The Other Side of Tomorrow

Spider Rock Triptych
I want to paint with a purpose beyond merely selling. I want to paint what it is that moves me and sell to those that are moved by what I paint. I have the studio. I am on Artistic Vistas and Treasures Trail and on Facebook with Binford-Bell Studio and with my sister with Binfords' Back Country Photography and that is where I want to base my marketing efforts. And paint what gives me joy.

Grand River Passage
Even if sometimes that is bright churches.

And with the studio you do get to meet the artist and buy real art. And this weekend I will be at the 30th Angel Fire Artsfest. If you are in the neighborhood come and see me and a select group of other artists displaying their wares in the spirit that began the whole art fair tradition. It never was about out doing Walmart you know.

Tuesday, July 5, 2011

Mag 72 - Quandary over Coffee

Wheat Field with Rising Sun by Van Gogh
Quandary Over Coffee

Standing on the sagging porch
Leaning dangerously against the aging support
Drinking in the morning quiet
The first cup of coffee.

The wheat just turning gold
Looks so full of promise
Days before harvest
Still so much that could go wrong.

Too much of the once needed rain
Hail knocking off the promising heads of grain
Wheat futures crashing
Or simply a broken columbine.

So much depends on the fields of wheat
The new porch for his wife
Mortgage payments for the bank
Seeds of winter wheat to plant.

So much labor has gone before
So much prayer and hope
For a bountiful harvest
And now all he can do is fret the whims of weather.

But today the sun is full
The sky empty of clouds
The forecast on the radio
Said the line of storms were going north.

The porch post creaks
Threatening to break at last
Straightening up he takes the last sip of coffee
And pours the dregs as offering on the Morning glories.

J. Binford-Bell
July 2011

Saturday, July 2, 2011


Open to the possible

Slam the past shut
Lock the door to the road taken
Pause, back to the past
Take in the possible before you.

Why never burn bridges?
Close off the avenue to retreat
Leaving our options open
Keeps us guardians of the gate.

Flowers don't return to the bud
Birds rebuild their shells around them
Why remain open to defeat
Retreat down a path we loathed.

Why is it failure
To know the road taken
Is not our way
Look forward back firmly to the door.

Slam it shut
A chapter of our lives complete
Each door closed
Is a new path opened before us.
J. Binford-Bell 2011

Agonizing Reappraisal Week

Last week was the long awaited New Mexico Arts and Crafts Fair; the best artists in New Mexico. I always feel very proud to be selected and then very out of it once I am there. It can be very cliquish. On Saturday with visitors to the fair slow most artists were roaming the aisles. One told me I should do jewelry; she really likes my jewelry. Two asked why I wasn't still doing masks; Rita, Katrina, Ike, etc. Another suggested my work was not sophisticated enough for that market.

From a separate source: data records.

According to r²SCAN+rVV10 with HSE06 band edges, a cubic ZrCoBi (110)/monoclinic Cu2SnS3 (010) junction has a valence-band offset (ZrCoBi minus Cu2SnS3) of -0.0498 eV and a conduction-band offset (ZrCoBi minus Cu2SnS3) of 0.643 eV.
At the r²SCAN+rVV10 with HSE06 band edges level, a cubic LaN (100)/rhombohedral Al2O3 (11-23) junction shows a valence-band offset (LaN minus Al2O3) of 3.69 eV and a conduction-band offset (LaN minus Al2O3) of -3.87 eV.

Computed values

When a Ga atom (bonded to 4 O; 3.90 Å from the defect) at an O vacancy (charge 0; the missing O was bonded to 2 In and 1 Ga; nearest metals In at 1.7 Å, In at 1.8 Å, Ga at 2.4 Å, Ga at 3.5 Å and In at 3.7 Å) in a-InGaZnO4 (cooling rate 270 K/ps) is calculated with r2SCAN (remark: not checked against measurements; a learned potential made the glass; includes a lasting rearrangement of the glass; with the core hole its sign may differ), the initial-state chemical shift of the Ga 1s binding energy from its mean in the defect-free film is 0.36 eV and the Ga 1s BE shift (initial state only, same atom, defective minus pristine) is 0.44 eV.
We ran r2SCAN on a Ga atom (bonded to 4 O; 3.05 Å from the defect) at an O vacancy (charge 0; the missing O was bonded to 1 In and 3 Ga; nearest metals In at 1.5 Å, Ga at 1.6 Å, Ga at 2.7 Å, Ga at 2.7 Å and Ga at 3.1 Å) in amorphous In-Ga-O with In:Ga = 1:1 (remark: not checked against measurements; a learned potential made the glass; includes a lasting rearrangement of the glass; with the core hole its sign may differ) and found that its initial-state chemical shift of the Ga 1s binding energy from its mean in the defect-free film is 0.14 eV and its Ga 1s BE shift (initial state only, same atom, defective minus pristine) is -0.03 eV.
When a Ga atom (bonded to 4 O; 3.91 Å from the defect) at an O vacancy (charge +2; the missing O was bonded to 2 In and 2 Zn; nearest metals In at 2.0 Å, In at 2.2 Å, Zn at 2.7 Å, Zn at 3.2 Å and Zn at 3.7 Å) in amorphous mixed oxide of indium, gallium and zinc in the atomic proportions 1:3:2 is calculated with r2SCAN (remark: not checked against measurements; a learned potential made the glass; without the cell's charged background, about 0.2 eV higher per unit of positive charge; with the core hole its sign may differ), the initial-state chemical shift of the Ga 1s binding energy from its mean in the defect-free film is -0.20 eV and the Ga 1s BE shift (initial state only, same atom, defective minus pristine) is -0.09 eV.
When a Ga atom (bonded to 5 O; 3.89 Å from the defect) at interstitial H (charge -1; as H on metal; nearest metals Ga at 1.6 Å, Zn at 1.9 Å, Ga at 2.5 Å, Zn at 3.2 Å and Zn at 3.5 Å) in amorphous mixed oxide of indium, gallium and zinc in the atomic proportions 1:3:6 is calculated with r2SCAN (remark: not checked against measurements; a learned potential made the glass; usually not the lowest form at this charge; without the cell's charged background, about 0.2 eV higher per unit of positive charge; with the core hole its sign may differ), the initial-state chemical shift of the Ga 1s binding energy from its mean in the defect-free film is 0.02 eV and the Ga 1s BE shift (initial state only, same atom, defective minus pristine) is -0.04 eV.
We ran r2SCAN on a Ga atom (neighbours O at 1.81, 1.84 and 1.85 Å; H at 1.66 Å; nearest metal Zn at 2.98 Å; 1.66 Å from the defect) at an O vacancy holding one H (charge +1; as H on metal; the missing O was bonded to 1 Ga and 2 Zn; nearest metals Ga at 1.8 Å, Zn at 2.0 Å, Zn at 2.5 Å, Zn at 3.5 Å and Zn at 3.7 Å) in amorphous In-Ga-Zn oxide (In:Ga:Zn = 1:1:2) (remark: not checked against measurements; a learned potential made the glass; without the cell's charged background, about 0.2 eV higher per unit of positive charge; with the core hole its sign may differ) and found that its initial-state chemical shift of the Ga 1s binding energy from its mean in the defect-free film is 0.60 eV and its Ga 1s BE shift (initial state only, same atom, defective minus pristine) is 0.72 eV.
We ran r2SCAN on a Ga atom (bonded to 4 O; 3.94 Å from the defect) at an O vacancy holding one H (charge -1; as H on metal; the missing O was bonded to 3 Ga; nearest metals Ga at 1.5 Å, Ga at 1.7 Å, Ga at 1.9 Å, Ga at 3.3 Å and Ga at 3.5 Å) in amorphous Ga-Zn-O with Ga:Zn = 5:1 (remark: not checked against measurements; a learned potential made the glass; metals trap two of the electrons, and in HSE06 such forms are almost never as stable as charge +1; without the cell's charged background, about 0.2 eV higher per unit of positive charge; with the core hole its sign may differ) and found that its initial-state chemical shift of the Ga 1s binding energy from its mean in the defect-free film is -0.53 eV and its Ga 1s BE shift (initial state only, same atom, defective minus pristine) is 0.08 eV.
We ran r2SCAN on a Ga atom (neighbours O at 1.87, 1.88, 1.92, 1.94 and 2.22 Å; nearest metal Ga at 2.81 Å; 2.31 Å from the defect) at an O vacancy (charge +2; the missing O was bonded to 3 Ga; nearest metals Ga at 2.2 Å, Ga at 2.3 Å, Ga at 2.7 Å, Ga at 3.3 Å and Ga at 3.8 Å) in non-crystalline Ga2O3 (remark: not checked against measurements; a learned potential made the glass; without the cell's charged background, about 0.2 eV higher per unit of positive charge; with the core hole its sign may differ) and found that its initial-state chemical shift of the Ga 1s binding energy from its mean in the defect-free film is 0.58 eV and its Ga 1s BE shift (initial state only, same atom, defective minus pristine) is 0.67 eV.
When a Ga atom (bonded to 4 O; 2.35 Å from the defect) at interstitial H (charge +1; as a hydroxyl; nearest metals Ga at 2.3 Å, In at 2.4 Å, Ga at 2.5 Å, Ga at 2.8 Å and In at 3.0 Å) in amorphous mixed oxide of indium, gallium and zinc in the atomic proportions 2:1:1 is calculated with r2SCAN (remark: not checked against measurements; a learned potential made the glass; without the cell's charged background, about 0.2 eV higher per unit of positive charge; with the core hole its sign may differ), the initial-state chemical shift of the Ga 1s binding energy from its mean in the defect-free film is 0.21 eV and the Ga 1s BE shift (initial state only, same atom, defective minus pristine) is 0.35 eV.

This week I have not even unpacked my paintings. Artsfest begins the 8th and it will be my last arts fair with paintings. I will continue to paint but I am just so tired of fighting the Giclee market. The NMACF was suppose to seriously restrict them but I believe it is impossible. It is like the federal government trying to stop counterfeiting. BTW you can counterfeit paintings easier if you don't use metallics like I do. I don't like my work reduced to a flat ink jet print.

In my youth I hid behind a book or a camera when I was defeated or avoiding making a decision about something - or afraid of what the next person would say to me. So I stayed away from blogging and painting and just took pictures this week.

It was a great week for clouds and flowers and just being still and looking at the world around me.

Seeking inspiration and spiritual healing.

My muse seems to have flown away for the moment.